The existence of this method is due to the fact that A-Parser supports dynamic config fields and within a single task, the config can have different values; such a scenario is possible in two cases:

  • Using templates in configuration fields, for example [% tools.ua.random() %] for the User-Agent field
  • Using overrides when calling one parser from another for this.parser.request

The processConf method is called once before init().
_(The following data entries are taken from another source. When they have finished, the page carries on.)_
GaSb/In0.3125Ga0.6875As0.3125Sb0.6875, strained to InP (001)
functional: ML-HSE06 with spin–orbit coupling
remark: this method failed a lab check
conduction band offset (second layer relative to the first layer): -0.43 eV

In0.8125Al0.1875As0.625P0.375/In0.25Al0.25Ga0.5As, strained to In0.875Al0.125As (001)
functional: ML-HSE06 with spin–orbit coupling
remark: this method failed a lab check
conduction band offset (second layer relative to the first layer): 0.03 eV

Cd0.3125Mg0.6875S0.625Te0.375/Ga0.9375In0.0625Sb, strained to GaAs0.625Sb0.375 (110)
functional: ML-HSE06 with spin–orbit coupling
remark: this method failed a lab check
conduction band offset (second layer relative to the first layer): -0.09 eV

Al0.5Ga0.5As/Zn0.375Cd0.625S on GaAs(001)
functional: ML-HSE06 with spin–orbit coupling
remark: this method failed a lab check
conduction band offset (second layer relative to the first layer): -0.83 eV

Ga0.8125In0.1875Sb/Zn0.3125Hg0.6875Se, strained to AlAs0.125Sb0.875 (001)
functional: ML-HSE06 with spin–orbit coupling
remark: this method failed a lab check
conduction band offset (second layer relative to the first layer): -0.99 eV

Mg0.875Cd0.125S/Cd0.5Zn0.5S, strained to In0.75Ga0.25P (110)
functional: ML-HSE06 with spin–orbit coupling
remark: this method failed a lab check
conduction band offset (second layer relative to the first layer): -0.82 eV

Mg0.25Zn0.75Se/AlP0.125As0.875, strained to GaSb (001)
functional: ML-HSE06 with spin–orbit coupling
remark: this method failed a lab check
conduction band offset (second layer relative to the first layer): 0.00 eV

Ga0.625In0.375Sb/Ga0.6875Al0.3125Sb, strained to Al0.1875Ga0.8125Sb (001)
functional: ML-HSE06 with spin–orbit coupling
remark: this method failed a lab check
conduction band offset (second layer relative to the first layer): 0.38 eV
Within ML-r²SCAN, MoNi3 on GaN(000-1) is found to have an interfacial energy γ of 2.13 J/m^2.
Within ML-r²SCAN with HSE06 band edges, interstitial O in Hf3GeO8 in P-43m (remark: further charges may be stable) is found to have a (+/0) defect level above the top of the valence band of 1.00 eV.
BaCN2 in R-3m was studied in ML-r²SCAN, where its high-frequency relative permittivity equals 3.15.
B in an interstitial position (B$_{i}$) in hexagonal KInSe$_{2}$ in P6$_{3}$/mmc (at the allowed chemical potentials that minimize its formation energy) was studied in ML-r²SCAN+rVV10 with HSE06 band edges (remark: further charges may be stable), where its E$_{form}$ (E$_{F}$ at midgap) equals 2.58 eV.
The (100) face of orthorhombic Pb$_{2}$As$_{3}$O$_{6}$I in Fmmm (from the bulk band edges) was studied in ML-r²SCAN, where its IP equals 5.94 eV.
Cs6Ni3Sb2P4 in Cmcm was studied in ML-r²SCAN, where its rigidity modulus equals 8.9 GPa.
The (100) surface of Ta3AlSn2 in Pnma was studied in ML-r²SCAN+rVV10, where its work function equals 4.53 eV.
the AlP$_{0.375}$As$_{0.625}$–In$_{0.625}$Al$_{0.375}$As$_{0.375}$P$_{0.625}$ heterointerface (substrate: GaAs(001)) was studied in ML-HSE06 + spin-orbit coupling (remark: this method failed a lab check), where its VBM of AlAs$_{0.625}$P$_{0.375}$ relative to In$_{0.625}$Al$_{0.375}$As$_{0.375}$P$_{0.625}$ equals -0.33 eV.
rhombohedral Mn$_{4}$TiS$_{8}$ in R$\bar{3}$m was studied in ML-r²SCAN, where its predicted electronic band gap equals 0.00 eV.
Within ML-r²SCAN with HSE06 band edges, the O vacancy (V$_{O}$) in cubic Ca$_{2}$GaNbO$_{6}$ in Fm$\bar{3}$m (remark: further charges may be stable) is found to have a (+/0) defect level above the top of the valence band of 3.72 eV.
Within ML-HSE06 with spin-orbit coupling where it matters, averaged at 300 K, orthorhombic BaH$_{2}$I in Fmmm is found to have an avg. m$_{h}$* at the HSE06 level of 0.93 m0.
Within ML-RPBE, the (001) face of monoclinic Pd$_{5}$CuAu$_{3}$Zn in C2/m is found to have an energy of adsorption of OH (GGA-RPBE) of 0.98 eV.
Within ML-r²SCAN, As2MoO6 in C2/c (temperature: 300) is found to have an average LTC at room temperature excluding isotope scattering, from r2SCAN Boltzmann transport calculations of 1.79 W/(m K).
Within ML-HSE, trigonal LiScSeS in P3m1 is found to have a high-frequency relative permittivity of 5.55.
Within an ML model of the study of a defect (r²SCAN+rVV10, against HSE06's band edges, with one trapped carrier's self-interaction removed), a substitutional P impurity at the Se site (P$_{Se}$) in orthorhombic Cd$_{4}$Se$_{3}$S in Pmn2$_{1}$ (remark: further charges may be stable) is found to have an E$_{f}$(defect) at E$_{F}$ = (E$_{V}$ + E$_{C}$)/2 for the most favorable chemical potentials of 1.02 eV.
Within ML-r²SCAN, the (211) surface of MoMn4Si3 in I4/mcm is found to have a work function of 4.38 eV.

glassy (Y2O3)0.709(SiO2)0.222(ZrO2)0.068
functional: ML-r2SCAN+rVV10
remark: a learned potential made the glass
mean nearest-neighbour bond distance: 2.232 angstrom

amorphous Si70Al19K11 oxide
functional: ML-r2SCAN+rVV10
remark: a learned potential made the glass
mean nearest-neighbour bond distance: 1.897 angstrom

amorphous Si69Ba23K8 oxide
functional: ML-r2SCAN+rVV10
remark: a learned potential made the glass
mean nearest-neighbour bond distance: 2.166 angstrom

amorphous Co41B28Cr31
functional: ML-DFT (r2SCAN)
remark: a learned potential made the glass
mean nearest-neighbour bond distance: 2.413 angstrom

glassy Co40Sn29N31
functional: ML-DFT (r2SCAN)
remark: a learned potential made the glass
mean nearest-neighbour bond distance: 2.505 angstrom

amorphous Co49B25Zr26
functional: ML-DFT (r2SCAN)
remark: a learned potential made the glass
mean nearest-neighbour bond distance: 2.563 angstrom

glassy (ZrO2)0.59(HfO2)0.25(TiO2)0.16
functional: ML-r2SCAN+rVV10
remark: a learned potential made the glass
mean nearest-neighbour bond distance: 2.101 angstrom

glassy Ge30P27Te21Se22
functional: ML-r2SCAN+rVV10
remark: a learned potential made the glass
mean nearest-neighbour bond distance: 2.463 angstrom

glassy Si32Te45Se23
functional: ML-r2SCAN+rVV10
remark: a learned potential made the glass
mean nearest-neighbour bond distance: 2.460 angstrom

amorphous Si85Co15 oxide
functional: ML-r2SCAN+rVV10
remark: a learned potential made the glass
mean nearest-neighbour bond distance: 1.658 angstrom

glassy (Al2O3)0.57(Bi2O3)0.29(La2O3)0.14
functional: ML-r2SCAN+rVV10
remark: a learned potential made the glass
mean nearest-neighbour bond distance: 2.089 angstrom

amorphous Zn46Ga28Ag26 oxide
functional: ML-r2SCAN+rVV10
remark: a learned potential made the glass
mean nearest-neighbour bond distance: 2.079 angstrom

Neural-network predictions for possibly hypothetical materials (not simulated directly)

[ML-r2SCAN+rVV10] rubidium terbium zinc telluride (RbTbZnTe3) [Cmcm, #63]: shear modulus = 14.0 GPa
[ML-r2SCAN+U and HSE06] Fe(SeO4)Li [C2/c, #15]: total (electronic + ionic) dielectric constant = 10.6
[ML-r2SCAN] francium sodium gadolinium hydride (Fr2NaGdH6) [Fm-3m, #225]: K_0 = 17.7 GPa
[ML-HSE06] amorphous 91GeO2–9MgO (mol%) (remark: a learned potential made the glass): predicted gap with tail states = 4.58 eV
[ML-r2SCAN] Sc2Ni8P [Amm2]: K_0 = 175 GPa
[ML-DD-RSH-CAM] potassium sodium gallium phosphide (K2NaGaP2) [Ibam, #72], P-on-Ga antisite (remark: further charges may be stable): E(0/-) - E_VBM = 2.12 eV
[ML-r2SCAN+rVV10 with HSE06 band edges] ML GeS supported on Sb (01-12) (remark: this method failed a lab check): n-type barrier height = 1.14 eV
[ML-r2SCAN+rVV10] FeSi (110) grown on FeGa3 (101) (remark: this method failed a lab check): work of separation per unit area = 3.32 J m⁻²
[ML-r2SCAN+rVV10] amorphous Zr57Bi28Ti11Hf4 oxide (remark: a learned potential made the glass): elastic modulus (E) = 102 GPa
[ML-r2SCAN+rVV10] B2TeF6(100) [P2_1, #4]: surface formation energy = 0.11 J m⁻²
[ML-r2SCAN] Zr [P6/mmm], dilute Cr solute: E_sol relative to the pure solute element = 0.77 eV
[ML-r2SCAN] Ti2Ga3 deposited on InAlP2 (110): specific interface energy γ_i = 0.65 J m⁻²
[ML-r2SCAN+rVV10 with HSE06 band edges] ML antimonene supported on Ru (0001) (remark: this method failed a lab check): n-type barrier height = 0.90 eV
[ML-r2SCAN] manganese tin oxide (MnSn3O8) [I-42m, #121], neutral missing Sn atom, under tin-rich conditions: formation energy E_f = 9.89 eV
[ML-r2SCAN] YZn [Pm-3m]: predicted energy band gap = 0.00 eV
[ML-r2SCAN+rVV10] Ca(111) on V2C(110) (ζ-Fe2N structure) (remark: this method failed a lab check): interface separation energy = 2.23 J m⁻²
Estimates, from a fitted model

Columns: ML-estimated work function Φ [eV]; ML-estimated formation enthalpy [eV per atom]; ML-estimated Debye temperature [kelvin]; ML-estimated volume per atom V₀ [Å^3]; ML-estimated compression modulus [GPa]
La5Sn3: 2.9 -0.79 195 33.4 49
Pt3Mo: 5.4 -0.22 314 14.88 270
LuC: 2.9 -0.58 386 14.94 140
NaCe3Cr2Te8: 4.3 -1.14 177 29.0 47
ScGa15: 4.3 -0.16 284 18.24 67
FeC2: 4.8 0.31 750 8.37 230
ErGaO3: 4.3 -3.14 486 11.82 190
P4CuSi2: 5.2 -0.26 450 17.64 90
SrCuSPt: 3.5 -1.00 240 20.0 90
BaNi6: 3.4 -0.08 327 14.47 110
Se5F4: 5.6 -0.90 156 21.0 13
Nb0.5737Ti0.1913B2: 4.5 -0.73 901 8.81 250
Pr3Bi4Ir: 3.7 -0.88 178 28.6 73
La0.1Ca0.9B6: 2.8 -0.44 831 10.30 170
Lu0.75Ho0.25: 3.2 -0.12 179 29.7 46
Ce0.15Ca0.85B6: 2.7 -0.45 825 10.17 160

Estimates, from a fitted model

# ML-estimated E_g [eV]
CoFeMnO₄ = 1.42
Zn₃As₂O₁₂H₃.₂N₄.₈ = 3.92
Ba2LaNbS6 = 1.54
Al₂BeTe₂Se₂ = 2.89
MgSiAs1.9P0.1 = 1.87
O₁₂Sb₄Si₃ = 4.69
K2Ga2SnSe6 = 2.01
Mg₅Te₄S = 3.36
Y₀.₂Al₀.₈N = 4.48
NdSr2Ta2GaO10 = 4.27
SiPtO = 1.81
Er₀.₆Ho₀.₄SeBO₂ = 3.15
AgMgBP₂ = 1.41
Sn₀.₅₆Ge₀.₄₄Te = 0.43
R3m MgGaSbSe = 1.55
ScBr3 = 3.95
CsLu₆.₉₅Sc₀.₀₅S₁₁ = 2.02
Ga₂O₂.₉₂Se₀.₀₈ = 4.58
LiNiP₀.₆V₀.₄O₄ = 2.82
DyRu₀.₀₄Fe₀.₉₆O₃ = 1.93
Ba₃Ce₂P₄S₁₆ = 2.86
Bi₀.₇₅La₀.₂₅I₃ = 1.81
CdLi₂S₂ = 3.19
Ho₄Nb₂S₁₁ = 1.47
CsK₂As₀.₀₂Sb₀.₉₈ = 1.07
TmBi₂S₄ = 1.10
BaSiAl₂S₆ = 4.05
AgVCs₂Cl₆ = 2.35
Nb₃Cs₃Ge₂Te₇O₃₀ = 3.40
KAg7S4 = 0.99
CsP₀.₉As₀.₁Se₄ = 2.08
La₂H₃N = 1.47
Crystal  Space group  System  Method  Formation energy [eV]
Ti29N31  P-1  neutral N vacancy, N-rich  ML-r²SCAN  2.45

For the cases described above, processConf is additionally called before processing each query

Main rules for applying processConf:

  • Use only if config transformations have an effect on performance
  • Keep in mind that init is executed once, while processConf can be executed for each query; in this case, logic may be broken if init depends on changing config fields (see below)

async init?()

The init method is called once during the initialization of the base parser object and serves to perform one-time actions:

  • Starting the browser
  • Initializing the session manager using the this.sessionManager.init() method
  • Connecting to a database and creating tables in the DB
  • Reading static data
  • Etc.
caution

Since the method is called once, all configuration fields that init() depends on cannot be used in conjunction with configuration field templates or with overrides when calling this.parsers.request

async destroy?()

The destroy method is called once upon completion of the task and is necessary for the correct destruction of open resources:

  • Closing the browser
  • Closing the DB connection
  • Etc.

async threadInit?()

This method is launched during the initialization of each thread; each thread is a copy of the base parser object with its own unique this.threadId, which starts from 0 and ends at threads_count - 1

Main use cases:

  • creating a browser page (tab) for each thread

async threadDestroy?()

Executed upon thread termination during the task completion process; serves to free resources allocated for that thread

async afterResultsProcessor?(results)

This method is executed after processing results by the Results Builder, filtering, and deduplication. The main use case is adding queries to the queue using the this.query.add method after applying user filters; this is how link filtering for transitions (followlinks) is implemented for the HTML::LinkExtractorHTML::LinkExtractor parser.